## Task requirements
Find "According to PBE, YBi$_2$O$_4$Cl" and "NbRu3 (phase not" in the records below. Copy the lines holding them and every line between, exactly, and no others.

## Records shown
Calculated properties

According to PBE, YBi$_2$O$_4$Cl (space group P4/mmm, tetragonal) (under uniaxial strain of +2.25% in the [001] direction, other dimensions fixed) (remark: doubtful) has a hole mass (harmonic mean over directions) of 1.060 m_e.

## Na2GeTeO6 (P21/c)
DFT-r2SCAN results
E_form: -1.57 eV/atom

{"formula": "BaSr3Te2Br4", "sg": "Pm, #6", "xc": "r2SCAN0", "computed band gap [eV]": 4.46}
{"formula": "Ba5TeSe4", "sg": "Immm, #71", "xc": "HSE06", "computed band gap [eV]": 2.59}
{"formula": "NiAuIn2", "sg": "R3m, #160", "xc": "OFR2", "computed band gap [eV]": 0.00}
{"formula": "V4GaSn", "sg": "P4/mmm, #123", "xc": "HSE06", "computed band gap [eV]": 0.00}
{"formula": "NbRu3", "sg": "P63/mmc, #194", "case": "at the lattice parameters of VRu3", "experiment": "unstrained NbRu3 (phase not stated): band gap = 0 eV (a metal, no gap)", "xc": "r2SCAN+SOC", "computed band gap [eV]": 0.00}
{"formula": "KAgCdSeS", "sg": "P-1", "xc": "PBEsol+D3(BJ)", "remark": "doubtful: it relaxed to a cell whose proportions differ from the given one's by over 8%", "computed band gap [eV]": 1.69}
{"formula": "NaYRuH6", "sg": "F-43m", "case": "-2.4% biaxial strain in the (111) plane", "xc": "HSE06", "computed band gap [eV]": 3.99}
{"formula": "antiperovskite Y3AlC", "xc": "HSEsol", "computed band gap [eV]": 0.00}
{"formula": "YMo5", "sg": "P4/mmm", "xc": "LDA", "computed band gap [eV]": 0.00}
{"formula": "Lu2O3", "sg": "P-3m1, #164", "case": "pressurized to 8 GPa", "experiment": "Lu2O3 (Ia-3) at ambient pressure: band gap = 5.79 eV (optical spectra)", "xc": "HSE06", "computed band gap [eV]": 5.85}
{"formula": "NaRhS2", "sg": "R-3m, #166", "xc": "LDA", "computed band gap [eV]": 0.41}
{"formula": "KTl2InF4", "sg": "Pm, #6", "xc": "HSE06", "computed band gap [eV]": 2.79}
{"formula": "NaAgHgGeSSe3", "sg": "P1", "xc": "PBEsol", "computed band gap [eV]": 0.30}
{"formula": "Cd2Zn2SeTe3", "sg": "R3m, #160", "xc": "GW (G₀W₀@r2SCAN)", "computed band gap [eV]": 1.22}
{"formula": "BaZn2GeAl", "sg": "I4mm, #107", "case": "at the lattice parameters of BaZn2GeSi", "xc": "HSE06", "computed band gap [eV]": 0.00}
{"formula": "MnGa", "sg": "Cmcm, #63", "xc": "PBEsol+DMFT", "computed band gap [eV]": 0.00}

Simulation summary

Al3Ir2NiY3 in P-62m, (10-10) facet, 17.9 Å thick by PBEsol -> computed band gap 0.00 eV
In2MnS6Zr2 in C2/m, (010) facet, 5.4 Å thick by r²SCAN (remark: not the ground state) -> surface energy γ 1.06 J m-2
AuBaScTe3 in P21/m, (110) facet, 11.5 Å thick by mBEEF -> ionisation energy 4.59 eV
Mg3Ni4P4 in C2/m, neutral antisite nickel on the magnesium sublattice (Ni(Mg)) (6-fold site), supercell size: 33 atoms by r²SCAN -> average outward displacement of the defect's nearest neighbors -0.047 Å, maximum atomic displacement in the host lattice 0.130 Å
AuLa2Mg4Pd in Amm2, neutral antisite lanthanum on the magnesium sublattice (La(Mg)) (next to 1 Au, 5 La, 4 Mg and 2 Pd), supercell size: 32 atoms by r²SCAN -> density of states N(E) averaged over approximately E_F ± 0.4 eV 0.623 states/eV per atom
MoSe3TeZr in P3m1, chlorine atom occupying a selenium lattice site (Cl(Se)) (site 2 of 3), on 1 of 12 sublattice sites by SCAN+rVV10 -> density of states N(E) averaged over approximately E_F ± 0.4 eV 0.498 states/eV per atom
MnCo3Pt7Ni5 in Imm2 by MACE-MPA-0 (machine-learned potential) -> polycrystalline shear modulus in the Voigt-Reuss-Hill approximation 93.20 GPa, E_VRH 244.3 GPa, ν_VRH 0.310
Ga4HfTiZr4 in P4/m by PBEsol -> density of states N(E) averaged over approximately E_F ± 0.4 eV 1.025 states/eV per atom, spin polarization around the Fermi energy -0.80 %, polycrystalline shear modulus in the Voigt-Reuss-Hill approximation 76.62 GPa, E_VRH 190.7 GPa, highest phonon frequency at q = 0 for the cell used in the calculation 268.5 cm^-1, maximum atom-resolved spin moment 0.658 Bohr magnetons
Ga6PAs2Sb3 in Cm, neutral P-on-Sb antisite (site 1 of 3), 36-atom cell, from the pure elements by r²SCAN+rVV10 (remark: doubtful: it includes the strain energy of another functional's geometry) -> ΔE_f -0.41 eV
SnF3 in Fm-3m by GLLB-SC -> computed lowest direct bandgap 5.411 eV
Pt2NiGe4 in R-3m by MACE-MPA-0 (machine-learned potential) -> polycrystalline shear modulus in the Voigt-Reuss-Hill approximation 33.42 GPa, E_VRH 91.63 GPa, elastic tensor component C11 140.3 GPa, elastic tensor component C12 97.73 GPa, elastic tensor component C13 92.74 GPa, elastic tensor component C33 244.6 GPa
Au2BaCa2 in I4/mmm, (100) facet, 7.2 Å thick by r²SCAN -> surface energy γ 0.52 J m-2
Co3MoRu3W in P-6m2, iron atom occupying a ruthenium lattice site (Fe(Ru)), on 1 of 9 sublattice sites by PBEsol -> density of states N(E) averaged over approximately E_F ± 0.4 eV 0.960 states/eV per atom
InGaSTe in P-6m2, Bi substituting for Te, 1 in 8 by rVV10 (remark: doubtful: the moment doesn't fit the electron count, so bands are partly filled on this k-mesh) -> total magnetization of the cell 0.556 Bohr magnetons, maximum atom-resolved spin moment 0.161 Bohr magnetons
Cu3NiSi2Sr2 in P3m1, neutral antisite silicon on the copper sublattice (Si(Cu)) (site 2 of 3), supercell size: 32 atoms by HSE06 -> density of states N(E) averaged over approximately E_F ± 0.4 eV 0.289 states/eV per atom
MgLa4Zn3 in Pmmm, Sr substituting for La (next to 6 La, 2 Mg and 6 Zn), 1 in 16 by r²SCAN -> density of states N(E) averaged over approximately E_F ± 0.4 eV 0.928 states/eV per atom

ScPdAs (F-43m) was studied in LDA, where its effective mass of electrons equals 0.63 m0.

Rb2HfBr4I2 (C2/m) was studied in PBEsol, where its mean bond length between the Hf site and its 6 nearest neighbours equals 2.678 angstrom.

DFT results

According to PBEsol+DMFT at 600 K with U = 6 eV and a fixed double counting, tetragonal Co2Ni2Zn [I4/mmm, no. 139] (u: 6.0, double counting: fixed, kelvin: 600) has a DMFT magnetic-ion character of the band-edge states (lesser of the two edge values, 0 if there is no gap or a broad band defines it) of 0.0 %.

1. cubic Al4Cu3NdO12 (Im-3): r2SCAN+U (remark: 4f moments left out) net spin moment 0.0 μB/atom
2. orthorhombic AlB6Cr6Si2 (Cmmm): DFT-PBEsol net spin moment 0.0 μB/atom
3. trigonal BeN2Ti (P3m1): DFT-r2SCAN net spin moment 0.0 μB/atom
4. NaInSnP2 (R3m): r2SCAN+rVV10 net spin moment 0.0 μB/atom
5. rhombohedral CoO6Rh3 (R3): DFT-r2SCAN (remark: the magnetic order is undecided) net spin moment 0.0 μB/atom
6. MgNb4O10 (P1): DFT-r2SCAN net spin moment 0.0 μB/atom
7. triclinic GeIn2PdS4 (P1): DFT-r2SCAN net spin moment 0.0 μB/atom
8. tetragonal La2O (P4/mmm): DFT-r2SCAN net spin moment 0.0 μB/atom
9. tetragonal AlHgInSe4 (I-4): HSE06+D3 net spin moment 0.0 μB/atom
10. cubic AuLi2 (Fm-3m): DFT-PBEsol net spin moment 0.0 μB/atom
11. LiZn3 (P6/mmm): DFT-r2SCAN net spin moment 0.0 μB/atom
12. tetragonal Pd5Sn5Ta4 (I-4): DFT-r2SCAN net spin moment 0.0 μB/atom
13. hexagonal Na2Te2 (disodium ditelluride) (P63/mmc): r2SCAN+rVV10 net spin moment 0.0 μB/atom
14. W2ReC3 (P-6m2): DFT-r2SCAN net spin moment 0.0 μB/atom
15. orthorhombic AgRa (Cmcm): DFT-r2SCAN net spin moment 0.0 μB/atom
16. tetragonal CLa4N2O (I4/mmm): DFT-PBEsol (remark: the magnetic order is undecided) net spin moment 0.1 μB/atom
LDA gives RuIrCo (P3m1) a formation energy of 0.11 eV/atom. PET-MAD-S 1.6 (machine-learned potential) gives Li2La2Si3 (Cmcm) a formation energy of -0.69 eV/atom. r2SCAN predicts that NiMoP2 (P6_3/mmc) (remark: doubtful: it includes the strain energy of another functional's geometry) has a formation energy of -0.63 eV/atom. PBEsol gives CsKAgBiBr6 (F-43m) a formation energy of -1.21 eV/atom. PBEsol gives Ti2CoCu (P2_1/m) (remark: doubtful: it includes the strain energy of another functional's geometry) a formation energy of -0.14 eV/atom. SevenNet-l3i5 (machine-learned potential) gives ordered Al0.2In0.4Ga0.4Sb (P1) a formation energy of -0.14 eV/atom. LDA predicts that Hf4SeS7 (P3m1) (remark: doubtful: it includes the strain energy of another functional's geometry) has a formation energy of -1.73 eV/atom. r2SCAN+D3(BJ) gives Sn2Si3CGe4 (Cm) (remark: doubtful: it includes the strain energy of another functional's geometry) a formation energy of 0.25 eV/atom. r2SCAN predicts that LiBC (P6_3/mmc) (remark: doubtful: it includes the strain energy of another functional's geometry) has a formation energy of -0.47 eV/atom. LDA gives MoPb2 (P6222) (remark: doubtful: it includes the strain energy of another functional's geometry) a formation energy of 0.65 eV/atom. Experimentally, ZrSiO4 (I41/amd) has a formation enthalpy of -2034.2 kJ/mol (zircon, 298 K). SevenNet-0 (machine-learned potential) gives zircon (ZrSiO4) a formation energy of -3.12 eV/atom. LDA predicts that Fe3Co (Pmma) (remark: doubtful: it includes the strain energy of another functional's geometry) has a formation energy of 0.03 eV/atom.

## Finished task
According to PBE, YBi$_2$O$_4$Cl (space group P4/mmm, tetragonal) (under uniaxial strain of +2.25% in the [001] direction, other dimensions fixed) (remark: doubtful) has a hole mass (harmonic mean over directions) of 1.060 m_e.

## Na2GeTeO6 (P21/c)
DFT-r2SCAN results
E_form: -1.57 eV/atom

{"formula": "BaSr3Te2Br4", "sg": "Pm, #6", "xc": "r2SCAN0", "computed band gap [eV]": 4.46}
{"formula": "Ba5TeSe4", "sg": "Immm, #71", "xc": "HSE06", "computed band gap [eV]": 2.59}
{"formula": "NiAuIn2", "sg": "R3m, #160", "xc": "OFR2", "computed band gap [eV]": 0.00}
{"formula": "V4GaSn", "sg": "P4/mmm, #123", "xc": "HSE06", "computed band gap [eV]": 0.00}
{"formula": "NbRu3", "sg": "P63/mmc, #194", "case": "at the lattice parameters of VRu3", "experiment": "unstrained NbRu3 (phase not stated): band gap = 0 eV (a metal, no gap)", "xc": "r2SCAN+SOC", "computed band gap [eV]": 0.00}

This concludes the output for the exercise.